▶ [Required work]: Word for word, set down every line of the entries below from the line with "We ran PBE on" to the line with "When the (110) facet of C2HfTa", including both, and no other line.

[Collected data]
First-principles data

Crystal & Case & Functional & Remark & Result \\
\hline
gaseous SiCl2(SH) & name: dichloro(sulfanyl)silicon & B2GP-PLYP-D3(BJ)//ωB97X-D3(BJ) & not checked against measurements & vertical ionization energy 8.55 eV; adiabatic ionization energy (AIE) 7.35 eV; EA (vertical) 1.64 eV; adiabatic electron affinity Eea 2.60 eV; E(neutral) − E(anion) at the anion's equilibrium geometry 3.49 eV \\
SiO2 on (001)-oriented Si0.75Ge0.25 strained to match the silicon lattice & O atom (bonded to 2 Si at 1.60 to 1.61 Å with an angle of 146°; 3.8 Å from the defect's centre; 5.6 Å into the amorphous SiO2 from the interface) at interstitial H (charge -1; 4.3 Å into the amorphous SiO2 from the interface) in a stack & HSE & one small model of the interface; the alloy is an ordered stand-in & IAO-derived net atomic charge q(O) in the ground state -0.92 e \\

Computed values

r2SCAN gives Cs2H6TeO6Cl2 (P21/c) a net moment of 0.00 μB/atom.

HSE06 gives KTa4O8F5 (C2221) a calculated least direct gap of 5.44 eV and a calculated band gap with spin-orbit coupling of 5.39 eV.

r2SCAN gives PdAgZn2 (Fm-3m) a net moment of 0.00 μB/atom.

Experiment gives Zn(NO3)2 (Pa-3) a formation enthalpy of -483.7 kJ/mol (298 K). r2SCAN+rVV10 gives Zn(NO3)2 (Pa-3) an energy of formation of -0.63 eV/atom.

Simulation summary

At the DFT (PBEsol) level, the (11-20) surface plane of strontium yttrium platinum phosphide (SrYPt2P2) in P-3m1 (4.1 Å slab) shows a WF of 3.76 eV.
At the DFT (PBEsol) level, an Ag substitutional on Fe (AgFe) (next to 8 Fe) in D03 Fe3Ge (1 out of 24) shows a substitution energy E_sub of 2.00 eV.
At the vdW-DF-cx level, the Sc-Ti-Ni compound ScTiNi in Pnma (remark: doubtful: it includes the strain energy of another functional's geometry) shows an enthalpy of formation of -0.36 eV per atom.
At the MS0 level, a Ge substitutional on As (GeAs) (next to 4 Al) in ordered Ga0.6Al0.4As0.6Sb0.4 in C2 (1 out of 9) (remark: doubtful: it includes the strain energy of another functional's geometry) shows a substitution energy E_sub of 1.70 eV.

First-principles data

crystal, space group, case, functional, result
Hf1 O4 Zr1 (101) surface, I41md, "outermost layer 2 O, subsurface 2 O and HfZr3 and, on the other side, outermost layer 2 O, subsurface 2 O and Hf3Zr", r2SCAN meta-GGA, γ_avg 1.31 J/m²; height of occupied surface states above the valence-band maximum (VBM) 0.53 eV; mean direction-averaged surface stress (tensile positive) 4.8 N/m
Al1 Nb2 Zn3 (10-11) surface, R-3m, "outermost layer Nb, subsurface Zn and, on the other side, outermost layer Zn2Al, subsurface Nb", r2SCAN meta-GGA, γ_avg 2.09 J/m²; mean direction-averaged surface stress (tensile positive) 2.0 N/m
L12 VPd3 (110) surface, -, "outermost layer VPd, subsurface 2 Pd and, on the other side, outermost layer 2 Pd, subsurface VPd", r2SCAN meta-GGA, γ_avg 1.89 J/m²; mean direction-averaged surface stress (tensile positive) 1.4 N/m
O1 Sc3 Zr1 (100) surface, Cm, "outermost layer half a layer of O, subsurface Zr and, on the other side, outermost layer half a layer of O, subsurface Sc3Zr, O and Sc", r2SCAN meta-GGA, γ_avg 1.47 J/m²; mean direction-averaged surface stress (tensile positive) 0.2 N/m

Computed values

formula; symmetry; system; method; result; observed
antifluorite sodium sulphide; Fm-3m; (110) biaxial strain, ε = -3%; PBEsol; "polycrystalline shear modulus in the Voigt-Reuss-Hill approximation 19.01 GPa; isotropic Young's modulus in the Voigt–Reuss–Hill (VRH) scheme 48.31 GPa; strain energy 8.734 meV per atom; average in-plane normal stress (+ tensile, − compressive) -1.994 GPa; Poisson's ratio ν_H in the Hill approximation 0.270"; -
InAl2N3; P3m1; -; PBEsol; "polycrystalline shear modulus in the Voigt-Reuss-Hill approximation 85.00 GPa; isotropic Young's modulus in the Voigt–Reuss–Hill (VRH) scheme 219.1 GPa; C11 306.9 GPa; C12 107.2 GPa; C13 88.19 GPa"; -
Y3AgIr2; P-3m1; -; PET-OMAD-S (machine-learned potential); "polycrystalline shear modulus in the Voigt-Reuss-Hill approximation 39.42 GPa; isotropic Young's modulus in the Voigt–Reuss–Hill (VRH) scheme 105.8 GPa; largest normal-mode wavenumber at the simulation cell's Brillouin-zone center 190.1 cm^-1; E_mix (ref. YIr and YAg, both Pm-3m) -36.72 meV per atom; Poisson's ratio ν_H in the Hill approximation 0.343; longitudinal wave velocity of the polycrystalline aggregate 3.988 km/s"; -
α-cesium chloride; -; -; LDA; "polycrystalline shear modulus in the Voigt-Reuss-Hill approximation 14.30 GPa; isotropic Young's modulus in the Voigt–Reuss–Hill (VRH) scheme 36.04 GPa; C11 44.64 GPa; C12 15.23 GPa; C44 14.03 GPa"; shear modulus = 10.14 GPa (CsCl type, 286 K, Hill average from single-crystal constants, ultrasonic pulse), Young's modulus = 25 GPa, C11 = 36.4 GPa (cubic, 298 K), C12 = 9.2 GPa (CsCl structure, single crystal, 298 K, adiabatic, ultrasonic), C44 = 8.04 GPa (CsCl type, single crystal, 298 K)
α-beryllium sulphate; -; (001) biaxial strain, ε = +2%; PBEsol; "polycrystalline shear modulus in the Voigt-Reuss-Hill approximation 31.91 GPa; isotropic Young's modulus in the Voigt–Reuss–Hill (VRH) scheme 70.36 GPa; C11 79.61 GPa; C12 -23.66 GPa; C13 22.31 GPa"; -
carbon (C); Fd-3m; -; PBEsol; "polycrystalline shear modulus in the Voigt-Reuss-Hill approximation 526.0 GPa; isotropic Young's modulus in the Voigt–Reuss–Hill (VRH) scheme 1136 GPa; C11 1069 GPa; C12 141.6 GPa; C44 572.3 GPa"; shear modulus = 535.7 GPa (295 K, Voigt-Reuss-Hill average of measured elastic constants), Young's modulus = 1000 GPa (diamond, 298 K), C11 = 1076 GPa (diamond, single crystal, 293 K, ultrasonic), C12 = 125 GPa (diamond, 300 K), C44 = 578 GPa (single crystal, 300 K)
B3N2P; I-4m2; -; PBE; "polycrystalline shear modulus in the Voigt-Reuss-Hill approximation 249.0 GPa; isotropic Young's modulus in the Voigt–Reuss–Hill (VRH) scheme 568.0 GPa; C11 591.8 GPa; C12 50.32 GPa; C13 132.4 GPa"; -
galena (PbS); Fm-3m; at 3 GPa; LDA; "polycrystalline shear modulus in the Voigt-Reuss-Hill approximation 37.37 GPa; isotropic Young's modulus in the Voigt–Reuss–Hill (VRH) scheme 96.72 GPa; C11 197.8 GPa; C12 18.63 GPa; C44 18.87 GPa; Poisson's ratio ν_H in the Hill approximation 0.294"; "PbS (Fm-3m) at ambient pressure: shear modulus = 34.3 GPa (isotropic-solid value), C12 = 29.8 GPa (300 K), Poisson's ratio = 0.27 (polycrystal, PECS sintered); PbS (galena, Fm-3m) at ambient pressure: Young's modulus = 83.3 GPa, C11 = 124 GPa (298 K), C44 = 25 GPa (single crystal, 298 K)"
DFT results

MACE-MPA-0+D3(BJ) (machine-learned potential) predicts that the (010) Sr3SSe2 surface in No. 71 (12.3 Å thick layer) has a surface energy of 0.56 J/m².
r2SCAN gives the (100) surface of CsTaSBr4 in C2 (5.6 Å film) (remark: doubtful: it includes the strain energy of another functional's geometry) a surface energy of 0.04 J/m².
PBEsol predicts that the (010) europium(II) hydride surface in No. 62 (3.6 Å thick layer) has a surface energy of 0.76 J/m².
r2SCAN+D3(BJ)-ATM+SOC gives the (010) Al5CuPtSr surface in No. 44 (18.2 Å thick layer) (remark: doubtful: it includes the strain energy of another functional's geometry) a surface energy of 1.48 J/m².
PBEsol predicts that the (100) surface of Ti4Nb4Ir in I4/mmm (9.6 Å film) has a surface energy of 2.15 J/m².
PBEsol gives the (11-20) zinc germanium nitride surface in No. 160 (9.6 Å thick layer) a surface energy of 1.32 J/m².
r2SCAN gives the (010) Cu2Mg5Ca surface in No. 71 (8.2 Å thick layer) a surface energy of 0.80 J/m².
HSE06 gives the (100) SnScBa surface in No. 129 (9.9 Å thick layer) (remark: doubtful: it includes the strain energy of another functional's geometry) a surface energy of 0.77 J/m².
r2SCAN gives the (110) Ag4HfSc surface in No. 123 (9.9 Å thick layer) a surface energy of 1.32 J/m².
vdW-DF-cx predicts that the (10-10) Ni2YMgSi2 surface in No. 164 (17.4 Å thick layer) (remark: doubtful: it includes the strain energy of another functional's geometry) has a surface energy of 2.37 J/m².
optB88-vdW predicts that the (110) Pt3PdGe2 surface in No. 26 (9.9 Å thick layer) (remark: doubtful: it includes the strain energy of another functional's geometry) has a surface energy of 1.36 J/m².
WC gives the (10-10) Al3PdMg3Ge2 surface in No. 189 (5.8 Å thick layer) (remark: doubtful: it includes the strain energy of another functional's geometry) a surface energy of 1.05 J/m².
Computed values

When Pt5Rh3 (space group I4/mmm, #139) is calculated with PBEsol, the calculated density is 18.46 g/cc, the nearest-neighbor distance averaged over all atoms is 2.733 Å, the unit-cell edge length a is 5.469 Å, the c is 7.724 Å, the Rh–neighbour distance averaged over the 12 closest atoms is 2.733 Å and the Pt–neighbour distance averaged over the 12 closest atoms is 2.733 Å.
We ran PET-OMat-S+D3(BJ) (machine-learned potential) on AlIn2N12Sc9 (space group C2/m, #12) and found that its atomic volume is 11.2 Å³/atom.
We ran PBEsol on a film with its surfaces parallel to the (100) planes of BaIn4 (thickness of about 7 Å, with substitution of the outermost In by Li) (remark: doubtful) and found that its mean density of states in a window of roughly ±0.2 eV centred on E_F is 0.682 states/eV per atom.
When MgSSeZn (space group P3m1, #156) is calculated with PBE, the atomic volume is 23.4 Å³/atom.
When Ge4SiSn3 (space group P-43m, #215) is calculated with r²SCAN, the polycrystalline shear modulus in the Voigt-Reuss-Hill approximation is 40.61 GPa, the polycrystalline Young's modulus (Hill) is 99.37 GPa, the mixing energy relative to SiGe and SnGe in the F-43m structure is 33.38 meV/atom, the Poisson's ratio (Hill) is 0.224, the theoretical Vickers hardness (H_v, empirical model) is 6.131 GPa and the polycrystalline P-wave velocity is 4.662 km/s.
When the (001) facet of diamond-cubic germanium (space group Fd-3m, #227) (film thickness: 10.1 Å, termination: H) is calculated with PBE, the surface energy referenced to the bulk and molecular H2 is 0.607 J/m².
We ran PBE on Mg6Al3BS12 (space group Pm) (remark: doubtful) and found that its orientationally averaged effective hole mass (harmonic average) is 1.172 m₀.
When the (110) facet of C2HfTa (space group P4/mmm, #123) (9.0-Å-thick slab) is calculated with PBEsol, the work function φ is 3.57 eV.
We ran PBEsol on SiVW (space group P-62m, #189) and found that its mean density of states in a window of roughly ±0.4 eV centred on E_F is 0.598 states/eV per atom.
When a neutral Si vacancy (V_Si) in GeO8SiTh2 (space group I-4m2, #119) (48 atoms per supercell, pure elements as reference) is calculated with MACE-MPA-0+D3(BJ) (machine-learned potential), the ΔE_f is 14.72 eV.
When MoSeTe (space group Cm) is calculated with r2SCAN+rVV10, the unit-cell edge length a is 28.21 Å, the unit-cell parameter b is 3.424 Å, the c is 5.922 Å, the calculated density is 7.184 g/cc, the nearest-neighbor distance averaged over all atoms is 2.599 Å and the lattice angle β of the conventional cell is 102.1 deg.
When the (110) facet of B2FeNi3 (space group Fmm2, #42) (7.3-Å-thick slab) is calculated with SevenNet-l3i5 (machine-learned potential), the surface formation energy is 2.46 J/m².
We ran r²SCAN on Th4O4Se3S (space group I4mm) and found that its formation enthalpy is -3.26 eV/atom.
We ran PET-MAD-S 1.6 (machine-learned potential) on a Bi atom occupying a Hf lattice site (Bi_Hf) in HfN2Zr (space group P-3m1, #164) (on 1 of 8 sublattice sites) and found that its ΔE_sub is 7.07 eV.
We ran RPBE on ReW3 (space group Pm-3n, #223) and found that its formation enthalpy is 0.03 eV/atom.
When CoRh (space group P-6m2, #187) is calculated with PBE, the unit-cell edge length a is 2.658 Å, the c is 4.203 Å, the calculated density is 10.45 g/cc, the nearest-neighbor distance averaged over all atoms is 2.602 Å and the shortest interatomic distance is 2.602 Å.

Computed values

Formula & Symmetry & Case & Theory & Remark & Surface energy σ [J m⁻²] & lab value \\
\hline
(001)-oriented tetragonal KHF$_2$ surface & - & - & r²SCAN+rVV10 & - & 0.4 & - \\
(10$\bar{1}$0)-oriented Ba$_2$RhPt surface & P$\bar{3}$m1 & - & DFT (r2SCAN) & - & 0.6 & - \\
(100)-oriented CdO surface & Fm$\bar{3}$m & - & DFT (r2SCAN) & - & 0.8 & CdO (Fm-3m): mean surface energy 0.5 J/m² (rough surface enthalpy from heat of dissolution of powder, heat of solution calorimetry) \\
(110)-oriented Cs$_2$CuAuS$_2$ surface & C2/m & - & r²SCAN+rVV10 & - & 0.2 & - \\
BaOsO5 & P4 & (111) surface & r²SCAN+rVV10 & perhaps lowered by a distortion & 0.3 & - \\
(011)-oriented TlNO$_2$ surface & Amm2 & - & r²SCAN+rVV10 & may be polar & 0.4 & - \\
(0001)-oriented delafossite AgScO$_2$ surface & R$\bar{3}$m & - & r²SCAN+rVV10 & - & 1.6 & - \\
ScBeAlC2 & P2/m & (11-1) surface & DFT (r2SCAN) & - & 1.6 & - \\
(112)-oriented ScGa$_2$ surface & Imma & - & DFT-PBE & - & 1.0 & - \\
CrIr & Pmma & (011) surface, no spin & DFT-PBE & - & 2.8 & - \\
delafossite LaCuO2 & R-3m & (01-12) surface & r²SCAN+rVV10 & - & 0.7 & - \\
(010)-oriented NaTl$_3$OBr$_2$ surface & Imm2 & - & rev-vdW-DF2 & - & 0.1 & - \\
(111)-oriented AlSi$_3$C$_4$ surface & P$\bar{4}$3m & - & DFT (r2SCAN) & - & 2.5 & - \\
(20$\bar{2}$1)-oriented AcIr$_3$B$_2$ surface & P6/mmm & - & DFT (r2SCAN) & - & 1.4 & - \\
(0001)-oriented ScHfV$_2$Si$_2$ surface & P$\bar{3}$m1 & - & DFT (r2SCAN) & - & 1.6 & - \\
(001)-oriented Sr$_{12}$O$_{11}$ surface & P4/mmm & - & r²SCAN+rVV10 & - & 0.5 & - \\
(100)-oriented ThO surface & Fm$\bar{3}$m & - & r²SCAN+rVV10 & - & 1.5 & - \\
(001)-oriented RbLaPt$_4$ surface & Pmma & alternate slab termination & r²SCAN+rVV10 & - & 1.0 & - \\
(111)-oriented MgCu2-type BaPt$_2$ surface & - & alternate slab termination & DFT (r2SCAN) & - & 1.0 & - \\
(210)-oriented CuS surface & F$\bar{4}$3m & - & DFT (r2SCAN) & - & 0.6 & - \\
(10$\bar{1}$1)-oriented Mg$_2$Sn surface & P$\bar{6}$2m & - & DFT (r2SCAN) & - & 0.6 & - \\
(11$\bar{2}$0)-oriented Mo$_5$N$_6$ surface & P6$_3$/mcm & - & DFT (r2SCAN) & - & 2.7 & - \\
(103)-oriented ThRu$_2$P$_2$ surface & I4/mmm & - & r²SCAN+rVV10 & - & 1.5 & - \\
Bi2InS4Cl & C2/m & (10-1) surface & vdW-DF3-opt2 & - & 0.3 & - \\
(110)-oriented La$_3$InB surface & Pm$\bar{3}$m & - & DFT-PBE & - & 0.8 & - \\
(100)-oriented KPd$_3$H surface & Pm$\bar{3}$m & - & r²SCAN+rVV10 & perhaps lowered by a distortion & 0.6 & - \\
La2Ti2Ge2H3 & I4/mmm & (001) surface & r²SCAN+rVV10 & - & 1.3 & - \\
(011)-oriented Ti$_2$TaNb surface & Immm & - & r²SCAN+rVV10 & - & 2.4 & - \\
(001)-oriented Ta$_2$NbBi surface & P4/mmm & - & r²SCAN+rVV10 & - & 0.3 & - \\
(103)-oriented CuKrAt surface & P4/nmm & - & r²SCAN+D4 & - & 0.1 & - \\
(0001)-oriented Y$_2$SiI surface & P$\bar{3}$m1 & - & DFT (r2SCAN) & - & 0.4 & - \\
(10$\bar{1}$1)-oriented AgCoS$_2$ surface & R3m & spin polarization neglected & r²SCAN+rVV10 & - & 0.9 & - \\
Simulation summary

Compound, Space group, Case, Functional, Remark, Result
SrCa2Zn2, C2/m, "La substituting for Sr, 1 in 5", HSE, -, density of states within about 0.4 eV of the Fermi level 0.700 states/eV per atom
BiGaTe2, "R-3m, no. 166", -, GGA-PBEsol, -, volume 29.7 Å³/atom
Ga2Zn7Sc3, "C2/m, no. 12", -, r²SCAN, -, formation energy -0.34 eV/atom
Ni4SrO8, "R-3m, no. 166", "Ge incorporated on the O sublattice (Ge_O) (site 2 of 2), 1 out of 16", r²SCAN, doubtful, substitution energy 0.12 eV
Al2Y3, "P4/mbm, no. 127", -, r²SCAN, -, density of states within about 0.4 eV of the Fermi level 1.044 states/eV per atom
TiHfSr2O6, "C2/m, no. 12", "neutral antisite Hf on the Sr sublattice (Hf_Sr), simulation box of 30 atoms", DD-r²SCANH, -, calculated gap between filled and empty levels 0.000 eV; net spin moment of the cell 2 μB; largest spin moment on one atom 0.734 μB
AcHO2, P21, "(100) surface, 8.5 Å film", optB86b-vdW, -, ionization energy 4.62 eV
Ba4CaZn, P4/mmm, "(101) surface, 8.0 Å film", LDA, -, work function 2.56 eV
Al3Ga4Sb7, "R3, no. 146", "neutral Ga monovacancy (V_Ga) (site 1 of 2), 28-atom supercell, elemental reference states", HSE, doubtful: it includes the strain energy of another functional's geometry, formation energy 3.22 eV
AlGa2Ru3(010) surface, "Cmmm, no. 65", 19.0 Å thick film, GGA-PBEsol, -, surface energy 2.05 J/m2
Zr3SSe4Te, "P3m1, no. 156", "neutral Te monovacancy (V_Te), 36-atom supercell, elemental reference states", rev-vdW-DF2, doubtful: it includes the strain energy of another functional's geometry, formation energy 2.98 eV
In4AuAg5Sb4, "P-1, no. 2", -, SevenNet-l3i5 (machine-learned potential), doubtful: a label or description may not fit the structure that was computed, energy of mixing from Au3In2Sb2 and Ag3In2Sb2 in the C2/m structure -3.280 meV/atom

Computed values

LuLiCs₂F₆ (#225) by r2SCAN+rVV10 => magnetization M 0.00 Bohr magnetons per atom
NiO₂H (#31) by r2SCAN+U+rVV10 => magnetization M 0.25 Bohr magnetons per atom
Cu₃LuS₃ (#148) by HSE06 hybrid DFT => magnetization M 0.00 Bohr magnetons per atom
Fe₂RbBr₂F₅ (#139) by r2SCAN+rVV10 => magnetization M 0.00 Bohr magnetons per atom
Bi₂LuLi₃ (#164) by r2SCAN meta-GGA => magnetization M 0.00 Bohr magnetons per atom
AuTlBr₂ (#140) by r2SCAN+rVV10 => magnetization M 0.00 Bohr magnetons per atom
GaMg₂CuS₄ (#82) by r2SCAN+rVV10 => magnetization M 0.00 Bohr magnetons per atom
Ga₃Os (#136) by r2SCAN meta-GGA => magnetization M 0.00 Bohr magnetons per atom
VZrCsF₇ (#63) by r2SCAN meta-GGA => magnetization M 0.00 Bohr magnetons per atom
CsFeRuAs2 (P4/nmm) by r2SCAN meta-GGA => magnetization M 0.00 Bohr magnetons per atom
MoCrLa₂O₆ (#87) by DFT (PBE) => magnetization M 0.00 Bohr magnetons per atom
BeYEuF₇ (#146) by r2SCAN meta-GGA (remark: the magnetic order is undecided) => magnetization M 0.70 Bohr magnetons per atom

DFT results

Formula; Symmetry; System; Method; Average binding energy per Na atom [eV]; V_avg for 100% Na extraction [V]; Volume expansion on Na insertion, relative to the empty host [%]; ΔE vs. competing phases (all Na extracted) [meV per atom]; Energy relative to competing phases after complete removal of sodium [meV per atom]
Na4Cu2NiF10; P21; element: Na; r2SCAN; 5.39; 5.39; 36.1; 53; 53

[r2SCAN] trigonal Pd₂Au₇ [P-31m]: mean atomic volume = 17 Å^3/atom
[r2SCAN+U] monoclinic manganese(II) metavanadate: mean atomic volume = 11 Å^3/atom [lab value: volume = 11.39 Å³/atom (diffraction)]
[r2SCAN] orthorhombic Co₅Si [Pmmn]: mean atomic volume = 11 Å^3/atom
[r2SCAN+rVV10] orthorhombic AlTi₂O₅ [Cmcm]: mean atomic volume = 11 Å^3/atom
[r2SCAN] SnVO4 [Cmmm]: mean atomic volume = 11 Å^3/atom
[r2SCAN] Nb3Co2Si [Fd-3m]: mean atomic volume = 14 Å^3/atom
[r2SCAN] hexagonal Co₂Al₅ [P6₃/mmc]: mean atomic volume = 13 Å^3/atom [lab value: volume = 13.67 Å³/atom (diffraction)]
[r2SCAN] Hf2Ta2NbC5 [R3m]: mean atomic volume = 12 Å^3/atom
[r2SCAN] Zr12Sn3MoO32 [I-43m]: mean atomic volume = 11 Å^3/atom
[r2SCAN] tetragonal Mn₂CoB₂ [P4/mbm]: mean atomic volume = 9 Å^3/atom
[r2SCAN+rVV10] Nd2CoSb4 [P-4m2]: mean atomic volume = 26 Å^3/atom
[r2SCAN] rhombohedral Sc₃InO₆ [R-3]: mean atomic volume = 12 Å^3/atom
[r2SCAN+rVV10] PrGaO3 [Pnma]: mean atomic volume = 12 Å^3/atom
[r2SCAN] Mg2MnIr5B2 [P4/mbm]: mean atomic volume = 13 Å^3/atom
[r2SCAN] orthorhombic barium orthothiosilicate (Ba₂SiS₄) [Pnma]: mean atomic volume = 27 Å^3/atom
[r2SCAN] hexagonal Zr₆RhTe₂ [P-62m]: mean atomic volume = 22 Å^3/atom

▶ [Answer for this exercise]:
We ran PBE on Mg6Al3BS12 (space group Pm) (remark: doubtful) and found that its orientationally averaged effective hole mass (harmonic average) is 1.172 m₀.
When the (110) facet of C2HfTa (space group P4/mmm, #123) (9.0-Å-thick slab) is calculated with PBEsol, the work function φ is 3.57 eV.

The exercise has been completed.